When Guy was released in 1188, he returned to a desperate situation, for himself and for the kingdom. The Franks had retained control of Tyre (mod. Soûr, Lebanon) with the help of Conrad of Montferrat, a brother of Sibyl’s first husband, who had joined the Ibelin clan in opposing Guy. In 1189 Conrad refused to allow Guy entry into Tyre, so Guy laid siege to the city. Here he gained the assistance of men who had arrived from Europe on the Third Crusade (11891192). However, the deaths of Sibyl and her two daughters in 1190 further weakened Guy’s claim to the throne. The Ibelins proclaimed Isabella queen, divorced her from Humphrey IV of Toron, and married her to Conrad. Guy refused to acknowledge Conrad and attacked the Muslim- held city of Acre (mod. ‘Akko, Israel).
At this point, Philip II Augustus, king of France, arrived in Outremer. He supported Conrad; together the two joined the siege of Acre in 1191. Guy then left for Cyprus, where he helped Richard I of England conquer the island. Because Richard backed Guy’s claim, his problems with Philip grew. Finally the two kings arranged that Guy would reign and Conrad would be his heir. In July 1191 Acre fell to the crusaders and Philip returned to France. Conrad then moved to exclude Guy from power. By this point, Richard’s support for Guy’s kingship had worn thin. He sold the island of Cyprus to Guy, hoping this would ease the tension.

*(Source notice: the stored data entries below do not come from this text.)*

SevenNet-0 (machine-learned potential) gives NbRh2Cu3Al2 in P3m1, No. 156 a lowest zone-centre optic mode frequency (negative when imaginary) of 63.63 cm^-1.

PBEsol gives La2Mn2O5 in Pbam, No. 55 (+3% shear, axes [001] and [010]) a highest spin magnetic moment among all atomic sites of 2.934 μ_B, a ΔE vs. the undeformed cell of 1.946 meV per atom and a shear stress of 1.721 GPa.

GFN1-xTB (tight binding) predicts that Pb4SSe2Te in R-3m, No. 166 (ordering with R3m symmetry, 40% of pairs unlike) has an energy relative to the R3m ordering with 20% unlike pairs of 1.209 meV per atom.

PET-OMat-S (machine-learned potential) gives PdNiSi in P4/nmm, No. 129 (remark: without LO-TO splitting) a top zone-centre optical mode of 414 cm^-1.

RPA@r2SCAN predicts that C49 titanium disilicide in Cmcm, No. 63 has a formation energy from the elements of -0.47 eV atom⁻¹. In the lab, TiSi2 (Fddd) shows a formation enthalpy of -0.591 eV/atom (solute-solvent drop calorimetry).

r2SCAN predicts that Mo3Co3Ru2 in Pmm2, No. 25 (remark: doubtful) has a density of electronic states g(E) within roughly 0.2 eV on either side of the Fermi level of 0.936 states/eV per atom.

HSE06 predicts that CuMoO4 (cupric molybdate) in C2/c, No. 15 (remark: doubtful) has a computed Eg of 2.45 eV.

v2-sregTM gives Fe7Ni2 in P-31m, No. 162 a computed Eg of 0.00 eV.

optB88-vdW predicts that Ba2GaO3Br in P4/nmm, No. 129 (same cell size and shape as Ba2InO3Br) has a mh* (harmonic average over directions) of 2.232 mₑ.

SevenNet-0 (machine-learned potential) predicts that Cs2NaYbCl6 in Fm-3m, No. 225 has a formation energy from the elements of -1.95 eV atom⁻¹.

PBEsol gives TiMoCo6 in Fm-3m a formation energy from the elements of -0.20 eV atom⁻¹.

SevenNet-l3i5 (machine-learned potential) gives Pb2TiBiSe6 in R-3, No. 148 (-2% equibiaxial strain in (0001)) a ΔE vs. the undeformed cell of 2.534 meV per atom and an average in-plane normal stress (+ tensile, − compressive) of -0.745 GPa.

In April 1192 Conrad was assassinated. His widow, Queen Isabella I, retained the throne, and the barons quickly married her off to Henry of Champagne. Guy then took part in an unsuccessful scheme to wrest Tyre from Henry’s grasp. Richard withdrew all aid for Guy and left Outremer later that year. Realizing that his hopes for the throne could not be realized, Guy moved to Cyprus with his remaining supporters. He encouraged magnates from the mainland to relocate, offering land and money fiefs as an incentive. Great families of Outremer built up estates on the island as well as the mainland; their interests in both places shaped politics over the next century. Guy died in late 1194. His brother Aimery became lord and later king of Cyprus. This kingdom stayed in the hands of the Lusignan family until 1489.